Why you should be worried about supply chain attacks?

Attacks on the supply chain are becoming increasingly more common over the past year. How do these attacks impact organizations and yourself? Supply chains are just as vulnerable to attacks as other companies and organizations. Like many organizations, people are the most common way for attackers to gain access, so employees need to remain mindful of email attachments from unknown sources and remain careful regarding whom they share their credentials. Now hackers are also making their way into devices and networks by attacking software and hardware specifically related to supply chains.

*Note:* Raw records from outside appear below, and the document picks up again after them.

First-principles data

1. monoclinic Cu3AsCl3 [Pm]: PBEsol density of states within about 0.2 eV of the Fermi level 0.108 states/eV per atom, shear modulus (Hill average) 14.42 GPa, Young's modulus (Hill average) 37.63 GPa, Poisson's ratio (Hill average) 0.304, longitudinal speed of sound in a polycrystal 3.464 km/s, transverse speed of sound in a polycrystal 1.837 km/s
2. MnAu6Ag2 [C2/m], -2.4% biaxial strain in the (100) plane: MGGAC net moment 0.50 μB/atom
3. cubic Sc-Co-Sn compound ScCo2Sn [Pm-3m]: r2SCAN (remark: doubtful) volume 15.2 Å³/atom; vs lab value: ScCo2Sn (Fm-3m): volume 14.81 Å³/atom (diffraction)
4. monoclinic TiAsSe4 [P2/m]: HSE06+D3(BJ) density of states within about 0.2 eV of the Fermi level 0.305 states/eV per atom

DFT results

- C12H6Se6 in C2/c, at 6 GPa: r2SCAN+D3(BJ) lowest optical phonon frequency at Γ (imaginary shown as negative) 55.38 cm^-1
- TiSn3S6Se2 in R-3m, #166: DFT-r2SCAN formation energy -0.68 eV per atom
- NaCuMnSe2 in Cm: DFT-PBEsol magnetic moment per atom 0.00 μ_B/atom
- InGaAl4As4P2 in Cm, #8, cell parameters taken from InGaAl4Sb4P2: DFT-PBEsol (remark: doubtful: the gap is so narrow that the bands may be inverted) electron band mass 0.03 m₀
- Zn4SeTe2S in Cm, #8, uniaxial strain ε = +1.6% along [001]: GLLB-SC hole conductivity effective mass (directional harmonic mean) 0.302 m₀
- Cd8Al in I4/mmm, #139: DFT-PBEsol (remark: without LO-TO splitting) highest optical phonon frequency at Γ 160 cm^-1
- Cs3NiO2 in P42/mnm, #136: SevenNet-0 (machine-learned potential) elastic stiffness constant C44 9.12 GPa, Poisson's ratio (Hill) 0.267, polycrystalline longitudinal elastic wave velocity vl 2.588 km s⁻¹, vt (polycrystal) 1.459 km s⁻¹, Debye characteristic temperature from elastic data 156.1 K
- Si5S6 in C2/m, #12: DFT-r2SCAN unit cell dimension a 6.232 Å, unit cell dimension b 10.73 Å, length of lattice vector c 6.262 Å, ρ 2.776 g/cc, lattice angle β of the conventional cell 108.1 °
- U2NBiSe2 in P-4m2, #115: rVV10 DOS within ~0.2 eV of EF 1.347 states/eV per atom, spin polarization around the Fermi energy 78.99 %, maximum spin magnetic moment on a single atom 2.346 Bohr magnetons
- Sn6H16O4P2 in P-1, #2, (100)-plane biaxial strain: +1.5%: HSE06+D3 calculated min. direct gap 3.610 eV, hole conductivity effective mass (directional harmonic mean) 1.347 m₀, elastic strain energy 0.328 meV atom⁻¹, half-trace of the in-plane stress tensor (compression negative) 0.319 GPa
- Ba2CoPO6 in Fm-3m, #225, cell parameters taken from Sr2CoPO6: PBEsol+DMFT largest long-lived d-shell local moment in the paramagnetic state 3.725 Bohr magnetons, largest equal-time local magnetic moment of any d shell 3.756 Bohr magnetons
- Fe2Ni3Cu in P4/mmm, +0.75% biaxial strain in the (110) plane: DFT-r2SCAN magnetic moment per atom 1.23 μ_B/atom
- RbCuSe in P63/mmc, #194: DFT-HSE06 calculated min. direct gap 1.300 eV, median energy of optical transitions 5.550 eV
- Ba2Rh2Zn in C2/c, #15: DFT-r2SCAN volume 24.6 Å³/atom
- K3Ba6SbP2O3 in C2/m, #12: DFT-PBEsol volume 28.1 Å³/atom
- MgPb3Se2Te2 in Cmmm, #65: BEEF-vdW (remark: doubtful) electron band mass 0.25 m₀
- AgIr2Cu21 in P2/m, #10: DFT-r2SCAN volume 12.0 Å³/atom
- YAg5Al2 in I4/mmm: DFT-r2SCAN DOS within ~0.2 eV of EF 0.311 states/eV per atom
- ZrNbCAs in P-3m1, #164: DFT (LDA) DOS within ~0.4 eV of EF 0.377 states/eV per atom
- monoclinic aluminum orthoniobate in C2/m, #12, uniaxial strain ε = +1.5% along [010]: DFT-PBEsol elastic strain energy 2.219 meV atom⁻¹, uniaxial tensile stress (negative in compression) 4.029 GPa
- LaY2O4 in Cmcm, #63: DFT-r2SCAN volume 14.8 Å³/atom
- In2AlP3 in Imm2, #44: AM05 electron band mass 0.11 m₀
- YLuAl2O6 in P-3m1, #164, uniaxial strain ε = +2% along [1-100]: WC calculated min. direct gap 3.823 eV
- MoPt in Pmma: DFT-r2SCAN d_max from Pt to its first coordination shell 2.832 Å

Simulation summary

r2SCAN run on SrCaZn2Si2 (space group No. 164) finished: mean interband ε2 from 800 to 2500 nm = 8.5
r2SCAN run on CaAu2In (space group No. 225) finished: mean interband ε2 from 800 to 2500 nm = 50
r²SCAN+rVV10 run on La4AuPTe2 (space group P2/m) finished: mean interband ε2 from 800 to 2500 nm = 19
r2SCAN run on Ti4SiC2 (space group Cmcm) finished: mean interband ε2 from 800 to 2500 nm = 28
r2SCAN run on Zr4Ni3Pd (space group No. 25) finished: mean interband ε2 from 800 to 2500 nm = 44
r2SCAN run on YZr2Ir2In3 (space group No. 38) finished: mean interband ε2 from 800 to 2500 nm = 41
r2SCAN run on LaPtSnSi (space group No. 11) finished: mean interband ε2 from 800 to 2500 nm = 20
r2SCAN run on SmRu2Ge2 (space group No. 139) finished: mean interband ε2 from 800 to 2500 nm = 20
r²SCAN+U run on Ba2Nd2Co4O11 (space group No. 10) finished: mean interband ε2 from 800 to 2500 nm = 3.2
r²SCAN+rVV10 run on CaSc4Sb5 (space group No. 71) finished: mean interband ε2 from 800 to 2500 nm = 16
r2SCAN run on SrMo2Ge2C (space group P4/mmm) finished: mean interband ε2 from 800 to 2500 nm = 22
r2SCAN run on Pd2PtZn (space group P4/mmm) finished: mean interband ε2 from 800 to 2500 nm = 35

Computed values

InP (indium phosphide) [F-43m], stretched along [100], otherwise unconstrained | DFT-r2SCAN | d(In–P) of the most stretched bond at tensile strain ε = 27.5% 2.718 Å | d(In–P) of the most stretched bond at tensile strain ε = 30% 2.738 Å | d(In–P) of the most stretched bond at tensile strain ε = 32.5% 2.756 Å | d(In–P) of the most stretched bond at tensile strain ε = 35% 2.774 Å | d(In–P) of the most stretched bond at tensile strain ε = 37.5% 2.789 Å | d(In–P) of the most stretched bond at tensile strain ε = 40% 2.797 Å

When the reaction Ru(C6H6)(chd)* → Ru(cyclo[CCHCHCHCHCH])(chd)* + H* on Ru(0001) precovered with 10.1 H per nm² (1.59 nm² cell, chd: 1,3-cyclohexadiene) is calculated with harmonic transition-state theory on RPBE//rev-vdW-DF2 (remark: the search may have missed a lower arrangement of the layer; may be too fast, as any rise to the separated fragments isn't counted; the reactant is unbound in this method, so this means little), the log10 k_fwd (s⁻¹) at 200 °C is 9.4, the log10 k_fwd (s⁻¹) at 300 °C is 10.0 and the log10 k_fwd (s⁻¹) at 400 °C is 10.5. We ran harmonic transition-state theory on optB88-vdW//rev-vdW-DF2 on the reaction HCOOH* + F* → HCOO* + HF* on Mo(110) precovered with 10.7 F per nm² (1.12 nm² cell) (remark: the same calculation in rev-vdW-DF2 missed its lab check on clean surfaces' barriers; the layer rearranges into a higher form than its reference, and a lower one may exist; the layer has a lower arrangement that the search missed) and found that its base-10 logarithm of the per-site forward rate constant in s⁻¹ at 200 °C and unit coverages is 7.7, its base-10 logarithm of the per-site forward rate constant in s⁻¹ at 300 °C and unit coverages is 8.5 and its base-10 logarithm of the per-site forward rate constant in s⁻¹ at 400 °C and unit coverages is 9.1.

Computed values

Within r²SCAN, CaPdGa (space group #57) is found to have a ħω_p (intraband, unscreened) of 3.71 eV, a smallest principal value of unscreened ħω_p of 2.24 eV, a ħω of the lowest plasmon of 11.70 eV, a plasmonic FOM (−Re ε/Im ε) at 633 nm of 0.51, a solar absorptance α_s (opaque) of 38 % and a T_vis of a 10 nm film of 30 %.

A supply chain attack consists of a cyberattack that targets companies through the vulnerabilities in their supply chain. The supply chain attack is not limited to a specific industry and has been known to target any vulnerable sector, government, financial, or energy sectors. These vulnerable sectors generally use a third-party vendor with inadequate security practices. A cyber attack on a third-party vendor is a more likely attack vector due to the vendors requiring access to crucial data to integrate with an organization’s internal systems. Simply, if the vendor is compromised, then there is a shared chunk of data from the organization that has now become compromised. As vendors typically service several clients, a single supply chain attack can often result in multiple organizations suffering.

By compromising a single vendor or supplier, the attacker can turn any application, software, and physical equipment into trojan horses and release it into the vendor’s distribution system. From there they can create a launchpad into the networks of the supplier’s customers, which could be easily run into the hundreds or even thousands of clients.

Types of supply chain attacks

Software supply chain attacks often target either the source code, build process of the vendor software, or any update mechanisms. The following are the most common vectors that can be used to compromise a victim with:

  • Application installers
  • Third-party software updates
  • Malware installed on connected devices such as cameras, smartphones, external hard drives, etc.

Who are vulnerable to supply chain attacks?

Like what was previously stated, the supply chain attack is not limited to any industry or sector. Any company that produces software or hardware for other companies is a prospective target. Nations-backed actors can have deep resources and the requisite skills to infiltrate even the most well-secured organizations. Even security vendors are not free from being targeted by these attacks.

What can we do?

What can you, as an organization do? There are regulatory frameworks like for those in the healthcare or financial sectors offer. These frameworks provide third-party risk testing and standards that vendors would need to follow. For example, within Payment Card Industry (PCI), there is a software quality assurance (SQA) element to test the standard of the mobile payment section.  There are also some common general frameworks like Capability Maturity Model (CMM), Common Criteria, System and Organization Controls (SOC), and International Organization for Standardization (ISO) 9001. The possible solution to supply chain attacks may not be as much of a technological but rather an organizational solution. Government agencies and companies need to be cautious when selecting their software and hardware suppliers, evaluating them, and holding them to a certain criterion. Organizations, concerning cybersecurity, should seek to control and limit their supply chains to establish reliability.

One thing that organizations should not do is stop deploying patches. Even now, supply chain attacks are rarer than attacks against known vulnerabilities. The risk of a security update or an unpatched vulnerability that has not been executed thoroughly, to a great extent exceeds the risk of the attack. Instead of delaying patches, organizations must ask their third-party suppliers what kind of procedure they have in place to guard their software from unforeseen attacks. Organizations need to examine their software vendors, especially those with software that has high-level access to company data.